AbstractThis dissertation explores the impact of the neo-liberal policy programme suggested by the International Monetary Fund’s (IMF) on the economic transition of Macedonia. The objective of this thesis is to investigate the extent to which the IMF stance impacted upon and influenced the policies of Macedonia. My work fits into a tradition of literature exploring the body of knowledge on economic growth. Specifically, this study provides an insight into the involvement of international financial institutions (IFI) and their contribution to the vulnerability of the present economic situation in Macedonia.
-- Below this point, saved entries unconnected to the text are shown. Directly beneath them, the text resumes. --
{"compound": "RhGa4Al", "space_group": "I4/mcm, tetragonal", "method": "PBEsol", "density of states within about 0.4 eV of the Fermi energy [states/eV per atom]": 0.385}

r2SCAN gives AgIn4(001) (I4/m) (d_slab = 9.8 Å) (remark: doubtful: the cells may differ in a second way, such as a distortion that only some of them made, so their differences needn't come from the stated change) an electron work function of 4.01 eV. r2SCAN+D3(BJ) predicts that Y2PtGa2(010) (C2/m) (d_slab = 6.4 Å) has a surface energy per unit area of 1.78 J/m². r2SCAN gives Ir4Rh5Ni(110) (P4/mmm) (d_slab = 5.7 Å) an electron work function of 5.13 eV. PET-MAD-S 1.6 (machine-learned potential) gives Hf7ZrSi2C4 (Cm) a polycrystalline transverse sound velocity of 3.186 km/s and a ΘD (elastic) of 422.3 K.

At the r²SCAN+rVV10 level, cristobalite-type AsBO4 shows an average volume per atom of 11.2 Å³/atom. Measurements on AsBO4 (I-4) find a volume of 11.26 Å³/atom (diffraction).

According to PBEsol, the palladium gold gallium antimonide PdAuGaSb (P3m1, No. 156) has an average volume per atom of 19.5 Å³/atom.

According to PBE, tetragonal O3PbTi (P4mm, No. 99) (at 10 GPa) has an average volume per atom of 12.0 Å³/atom. In the lab, O3PbTi (P4mm) at ambient pressure shows a volume of 12.63 Å³/atom (diffraction).

At the LDA level, zinc blende AlAs (F-43m, No. 216) shows an average volume per atom of 22.4 Å³/atom. Measurements on it find a volume of 22.67 Å³/atom (diffraction).

According to vdW-DF-C09, B2 AlOs has an average volume per atom of 13.6 Å³/atom.

At the PBEsol level, the lithium zinc nitride LiZnN (F-43m, No. 216) (+3% biaxial strain in the (111) plane) shows an average volume per atom of 10.0 Å³/atom. When unstrained LiZnN (F-43m) is measured, the volume is 9.67 Å³/atom (diffraction).

According to PBE+D3(BJ), white tin (Sn) (+2% biaxial strain in the (001) plane) has an average volume per atom of 27.9 Å³/atom. In experiments on unstrained Sn (I41/amd), the volume is 27.05 Å³/atom (diffraction).

According to MEAM (force field), CoNiAl2 intermetallic (P4/mmm, No. 123) has an average volume per atom of 11.8 Å³/atom.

DFT results

r2SCAN+rVV10 predicts that monoclinic GaAl$_{3}$B$_{2}$AsP$_{5}$ (Cm, #8) (remark: doubtful: it includes the strain energy of another functional's geometry) has an energy of mixing from GaAl3B2P6 and GaAl3B2As6 in the Cm structure of -6.085 meV/atom.
DFT-PBE gives A15 Mo3Ga (Pm-3n) a density of states within about 0.4 eV of the Fermi level of 0.444 states/eV per atom.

I tackle this research through a combination of complexity theory and critical realism, which bring a contemporary perspective on economic policy and one that is frequently absent in the mainstream literature. By considering in depth the context that underlies to policy, complexity theory argues that complex systems cannot be analysed in isolation from their context. My critique of the IMF begins from this foundation and I challenge its universalising norms and the traditional economic theory they depend on. This thesis uses a mixed-methods approach with a predominantly qualitative focus. It employs quantitative analysis of secondary data, documentary analysis of the IMF reports issued for the Macedonian economy in the period 1992-2014, and qualitative analysis of primary data collected through semi-structured interviews.
This study makes a theoretical contribution, by using the original perspective of complexity theory in the economic analysis of the economic reform process. Thus, the thesis can be considered as a useful case study that could be used more widely by those exploring small, open economies that are to some extent still struggling with the process of transition and the way they have been affected by the economic policies. Finally, considering the more narrowly focused investigation of the Macedonian context, this thesis contributes to the literature by exploring the Macedonian economy and its process of transition using literature in the local language.